Today, consumption taxes are only a way to take more money from people. Moreover, they can also promote some firms at the expense of others, having an exemption can bring greater profits, so it is worthwhile to be nice to the officials who grant them. Some products and services are taxed at a regular rat percent VAT. Used car sales, for example, are considered second-hand goods under European directives and thus not taxed, so imports of them have soared since Poland joined the EU last May, to 800,000. New cars, that are taxed, meanwhile, have seen their sales plummet to 316,000. So, the Polish state intervened and taxed used cars with the excise, clearly wanting to be nice to car manufacturers and also make profit itself. The excise was against EU law, but the state is not going to resign from it, it is simply going to be replaced with a so called 'registration tax.'

Indirect taxes are often less justifiable than income taxes. While it is said that the excise imposed on alcohol goes for programs preventing alcoholism, in reality, the sum collected in one of the biggest Polish cities, Krakow, was so large last year that the administration ran out of ideas for how to use it.

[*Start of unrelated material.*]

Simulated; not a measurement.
{"material": "amorphous Zr₇₄Hf₂₀Si₆ oxide", "nominal_atomic_percent": {"Hf": 6.67, "O": 66.67, "Si": 2.0, "Zr": 24.67}, "how_its_cells_were_made": "The learned potential PET-MAD-S 1.6 cooled 6 melts of about 102 atoms (starting temperature 3700 to 4100 K) at 81 to 260 K/ps, with its pressure corrected to DFT's, to 45% of their starting temperature, and then to 300 K in a few ps. VASP, in r²SCAN+rVV10 without spin, then relaxed each glass's atoms and volume at 0 K. Springs kept the hot anions from pairing. So fast a quench leaves more disorder than a real glass has, and the composition may really crystallise or unmix.", "cell": "Number 3 of 6. One cell's values scatter about the glass's.", "atoms_in_the_cell": {"Hf": 6, "O": 66, "Si": 2, "Zr": 25}, "structure": {"method": "A learned potential's quench, last relaxed in r²SCAN+rVV10 by our DFT code.", "cubic_cell_side_angstrom": 10.686, "positions_angstrom": {"Hf": [[8.5, 1.9, 8.68], [1.0, 4.74, 9.42], [2.14, 1.96, 0.82], [6.97, 9.1, 7.62], [2.66, 9.9, 5.86], [1.37, 9.55, 10.36]], "O": [[2.74, 5.61, 8.51], [1.83, 3.82, 4.58], [0.7, 0.22, 1.25], [0.17, 5.94, 4.41], [9.05, 0.45, 2.46], [3.8, 1.87, 8.0], [6.32, 10.37, 6.28], [4.88, 8.04, 1.86], [7.32, 4.68, 10.67], [6.51, 1.76, 9.33], [6.39, 2.08, 1.73], [1.95, 2.95, 9.65], [2.2, 6.3, 2.7], [8.38, 10.6, 8.25], [1.7, 3.56, 7.35], [7.61, 2.16, 4.85], [10.58, 8.3, 2.92], [8.69, 2.04, 0.03], [1.89, 5.38, 0.43], [0.0, 0.47, 9.4], [0.66, 1.5, 3.87], [2.44, 6.38, 5.9], [4.81, 5.59, 4.17], [6.12, 10.44, 3.02], [2.45, 8.75, 1.4], [0.3, 8.55, 8.66], [1.72, 10.21, 7.7], [2.65, 3.24, 2.33], [4.78, 2.48, 4.69], [5.11, 4.41, 9.41], [0.4, 3.24, 1.03], [7.35, 7.48, 1.22], [5.0, 7.07, 10.08], [5.01, 10.5, 0.81], [9.72, 4.16, 6.12], [1.0, 8.55, 6.04], [7.41, 10.3, 0.66], [9.88, 3.63, 9.17], [6.03, 7.79, 4.54], [3.48, 8.19, 4.36], [3.64, 8.48, 6.98], [10.21, 1.57, 7.11], [9.9, 3.48, 3.62], [5.99, 7.27, 7.33], [4.07, 0.08, 4.62], [8.26, 5.66, 8.07], [5.64, 9.72, 9.05], [2.62, 0.41, 10.03], [4.95, 4.82, 6.65], [7.51, 5.14, 5.67], [1.84, 9.76, 3.91], [9.91, 8.81, 0.24], [7.5, 7.81, 9.39], [0.33, 6.08, 7.82], [7.02, 4.66, 3.15], [7.63, 3.19, 7.42], [8.87, 8.38, 7.14], [9.74, 10.59, 5.2], [3.06, 0.83, 2.36], [9.77, 5.35, 2.02], [4.15, 2.38, 0.19], [4.82, 5.39, 1.47], [8.31, 6.98, 3.41], [2.18, 1.23, 5.99], [9.99, 5.98, 10.36], [2.46, 7.91, 9.78]], "Si": [[6.34, 0.49, 1.57], [8.34, 4.53, 6.94]], "Zr": [[9.41, 0.22, 0.51], [9.45, 7.25, 8.85], [3.26, 6.81, 0.81], [1.05, 4.94, 6.03], [4.78, 0.9, 9.52], [9.34, 7.32, 1.62], [2.71, 1.95, 4.11], [6.06, 8.65, 0.14], [4.64, 7.02, 5.7], [8.9, 5.17, 4.04], [2.01, 7.55, 7.8], [1.51, 7.58, 4.11], [6.22, 6.7, 2.89], [9.67, 2.03, 5.07], [5.9, 4.11, 4.82], [10.64, 10.36, 3.32], [10.19, 10.0, 7.21], [9.21, 4.01, 0.4], [6.06, 0.79, 4.75], [3.78, 3.92, 7.99], [3.78, 9.67, 2.75], [1.58, 1.54, 8.1], [6.27, 6.02, 8.93], [1.11, 4.51, 2.62], [5.59, 3.74, 0.7]]}}, "density": {"method": "The volume that VASP's r²SCAN+rVV10 gave after the learned potential's quench.", "known_error": "It was 4% from the measured density (root mean square) in 45 oxide glasses and dense films.", "g_per_cm3": 6.07}, "thermal_conductivity": {"method": "Calculated by the harmonic theory of Allen and Feldman, in r²SCAN+rVV10 without spin, by our plane-wave PAW DFT code. That relaxed the cell's atoms again at its volume, to 0.003 eV/Å, and found its force constants by perturbation theory, at 500 eV and Γ. They were interpolated to 4×4×4 wavevectors, with the long-ranged forces of the Born charges. A mode's diffusivity sums its couplings to the others by the heat flux, and we gave that sum's delta function a Gaussian's standard deviation of 1.2 meV, which is four spacings of the lower half of the modes. The modes have Bose–Einstein statistics, and the structure is frozen at every temperature. Anharmonicity, the long free paths of sound waves, any electrons' heat and a film's interfaces are left out.", "known_error": "It usually reads low, and it failed its check on films. For about 55 bulk oxide glasses at room temperature, it gave a median 0.8 of the measured value, and 0.65 to 1.1 for eight in ten. About a quarter of those were measured as diffusivities, which we multiplied by our own heat capacities. For 19 oxide and nitride films the median was 0.8 too, but that range was 0.5 to 1.6, and it predicted the changes between one laboratory's films no better than assuming none. In–Zn and In–Ga–Zn oxides read 0.45 to 0.75, and no oxide of Hf or Zr could be checked. Other temperatures are nearly unchecked, and the cold values can be much lower still, as Si₃N₄'s was at 100 K.", "at_300_k_w_per_m_k": 0.942, "along_x_y_and_z_at_300_k_w_per_m_k": [0.871, 0.992, 0.961], "by_temperature_w_per_m_k": {"100 K": 0.45, "150 K": 0.64, "200 K": 0.778, "250 K": 0.874, "300 K": 0.942, "400 K": 1.02, "500 K": 1.07, "600 K": 1.1}}, "dielectric_response": {"method": "Perturbation theory in r²SCAN+rVV10 by our DFT code, on a shifted 2×2×2 mesh, with the ions' part from the harmonic modes at Γ. One soft mode can dominate that part in a cell.", "known_error": "These weren't themselves checked against measurements. In 356 oxide cells both constants were a median 2% above those of a method in VASP, whose static constant erred by about 25% against measured oxides. That one was 1.6 to 1.8 times too high for five of nine films with much La or Zr, and only 0.4 to 0.6 of the four highest measured constants, those of Nb₂O₅, SrTa₂O₆, LaLuO₃ and a bismuth borate.", "electronic_dielectric_constant": 4.55, "static_dielectric_constant": 21.2, "mean_born_charges_e": {"Hf": 5.01, "O": -2.51, "Si": 3.56, "Zr": 5.13}}, "notes_on_the_results": {"remarks": ["2 of the 6 melts showed Bragg peaks at first, and ended amorphous only when cooled again, faster."]}, "run_times": ["r²SCAN+rVV10 relaxation, perturbation theory with a field and Allen–Feldman sums in our DFT code (99 atoms): 519 s on 16 vCPUs (AMD EPYC)."]}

And when Poland tries to give its people a tax break, as for Internet purchases, the EU steps in and orders it to apply the VAT to them so its rules will be compatible with other members. But why does the EU require Internet purchases to be taxed and for what will the tax go other than the bureaucracy? The EU is even considering taxing postal services. Why? To the authorities that isn't the question. It's more a matter of shrugging and asking: Why not?

Contrary to what the government believes, higher food and drink prices cannot improve consumption. Lower taxes would make people richer and able to buy more goods, invest more money and employ more workers. Thus, we could at last experience a real economic growth instead of a so called "jobless growth."